Marvel has just released the details of their upcoming series, The New Warriors, another reboot of a team book that premiered in 1990, and the comic book community is in an uproar about it, as the new lineup consists of characters ripped straight from woke culture…and apparently nothing else.
The characters who are receiving the most attention are Snowflake, Marvel’s first nonbinary character, with the ability to produce snowflake-shaped shurikens, and Safespace, who can materialize pink forcefields but can’t inhabit them himself. Writer Daniel Kibblesmith states that the names are “a post-ironic meditation on using violence to combat bullying”.
Kibblesmith elaborates further on his creatively bankrupt thought process:
“…It’s this idea that these are terms that get thrown around on the internet that they don’t see as derogatory. [They] take those words and kind of wear them as badges of honor.”
Check out the trailer below, which, as of this writing, has garnered over 149,000 downvotes compared to its 3,000 upvotes:
It’s painful for me, a lifelong Marvel fan, to see a company that was once renowned for bucking comic book trends and creating new ones, so eagerly cater to the SJW Twitter crowd.
When Jack Kirby and Stan Lee introduced Black Panther, their first black superhero, in Fantastic Four in 1966 (during the height of the Civil Rights Movement), the character wasn’t merely a mouthpiece for disenfranchised blacks at the time; he came equipped with a rich history and defined traits; he was a scientist from a technologically advanced African nation, a far cry from the way blacks were normally portrayed in pop culture during that period.
When Chris Claremont fleshed out existing female characters and created new ones during the women’s liberation movement in the 1970s and ’80s, he didn’t simply make them advertisements for feminism; he made characters like Storm, Jean Grey, Rogue, Psylocke, Mariko Yashida, Kitty Pryde, and Mystique strong, flawed, funny, insecure, determined, and conflicted, making them feminist without making them “feminist”.
Despite plenty of questionable creative choices over the years, Marvel has actually done a great job creating characters from underrepresented populations, and making them transcend their stereotypes by treating them with the same respect given to all of their other characters.
They proved that a character’s superficial characteristics — their race, gender, sexuality, etc. — didn’t matter. It was their personalities, their values, their choices, their abilities that mattered.

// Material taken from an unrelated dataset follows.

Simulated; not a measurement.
{"formula": "Mn2RuPt9", "space_group": "P4/mmm", "property": "Bader charges", "method": {"name": "r²SCAN, with Bader's analysis of the density", "program": "our DFT code", "known_error": "In our tests on over 100 crystals, our DFT code's and VASP's mean charges of an element differed by 0.01 e in the median, and by about 0.3 e at most, in perchlorates, where our DFT code's match a calculation with all the electrons."}, "notes": ["Sites are numbered by element in the order of the structure's list, and are given only where an element's atoms differ by 0.05 e or more.", "A Bader charge is not an oxidation state: in a salt it's usually smaller, and in an alloy it also counts how the atoms share the space.", "Our own script averages the atoms' charges, and gives any maximum of the density on a bond between two like atoms of a non-metal or metalloid to those atoms.", "Electrons between the atoms, as in an electride, count as an atom's unless the density has a maximum there.", "The values leave out spin–orbit coupling.", "The remaining notes are on the crystal's structure and ground state.", "The magnetic orders were compared without spin–orbit coupling, which is strong on Ru, and can change which is lowest.", "r²SCAN can give a metal moments that are too large, or that the real one lacks, and can choose the wrong order."], "values": {"mean_charges_e": {"Mn": 1.12, "Ru": 0.63, "Pt": -0.32}, "charges_of_unlike_sites_e": {"Pt1": -0.22, "Pt2": -0.38, "Pt3": -0.37, "Pt4": -0.29}, "mean_basin_volumes_Å3": {"Mn": 9.6, "Ru": 13.2, "Pt": 16.5}}, "structure": {"cell": {"a": 3.918, "c": 11.787}, "sites": [["Mn", "2g", 0, 0, 0.3362], ["Ru", "1a", 0, 0, 0], ["Pt", "1c", 0.5, 0.5, 0], ["Pt", "2e", 0, 0.5, 0.5], ["Pt", "2h", 0.5, 0.5, 0.3338], ["Pt", "4i", 0, 0.5, 0.1669]], "relaxed_in": "r²SCAN", "starting_structure": "a calculated one from the Alexandria database"}, "ground_state": {"method": "r²SCAN", "program": "our DFT code", "energy_above_hull_meV_per_atom": 24, "magnetic_order": "ferromagnetic"}, "run_times": {"this_property": ["Our DFT code, r²SCAN single point with Bader charges (12 atoms, 784 k-points, spin-polarised): 48 s on 16 vCPUs (Intel Xeon)."]}}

Today, however, it seems that whenever Marvel tries to introduce characters that represent a group currently considered marginalized, they produce a product that’s little more than an embodiment of the talking points surrounding that group. There’s no art, no subtlety applied in their admittance into the Marvel universe.
How can comic book fans trust a company that gets its series ideas from scanning the headlines of Jezebel, Teen Vogue, and Vox?
On the surface, this latest move by Marvel seems like a cynical attempt to placate the Twitter mobs who’ve made it their raison d’etre to constantly bitch about the lack of “diversity”, “inclusion”, and “representation” in every new piece of pop culture, and it may very well be.
But I think the problem is deeper and more troubling than that.
It’s the sign of a once-innovative company that has given up on taking risks with an originality firmly planted in the future, and has taken up staying just behind the times as its new standard practice. Despite being only a few years old, the terms “safe space” and “snowflake” are already tired cliches in the lightspeed momentum of social media culture. Their use here is too late for relevance, too soon for nostalgia, and right on time for absurdity.
Marvel has put out some heavy-handed books in recent years, but this is their most obvious attempt yet at attracting the approval of the hyper-progressive clique. It positively reeks of an editorial and corporate interference that’s designed to put the millennials’ perception of them first, and the freedom of writers who strive for narrative derring-do second.
Comic book creators have more freedom to let their fiction run wild than even Hollywood filmmakers backed with $250 million dollar budgets, so it’s a sad day when their imaginations are tethered to the ideology of a movement that’s known for eating itself to survive.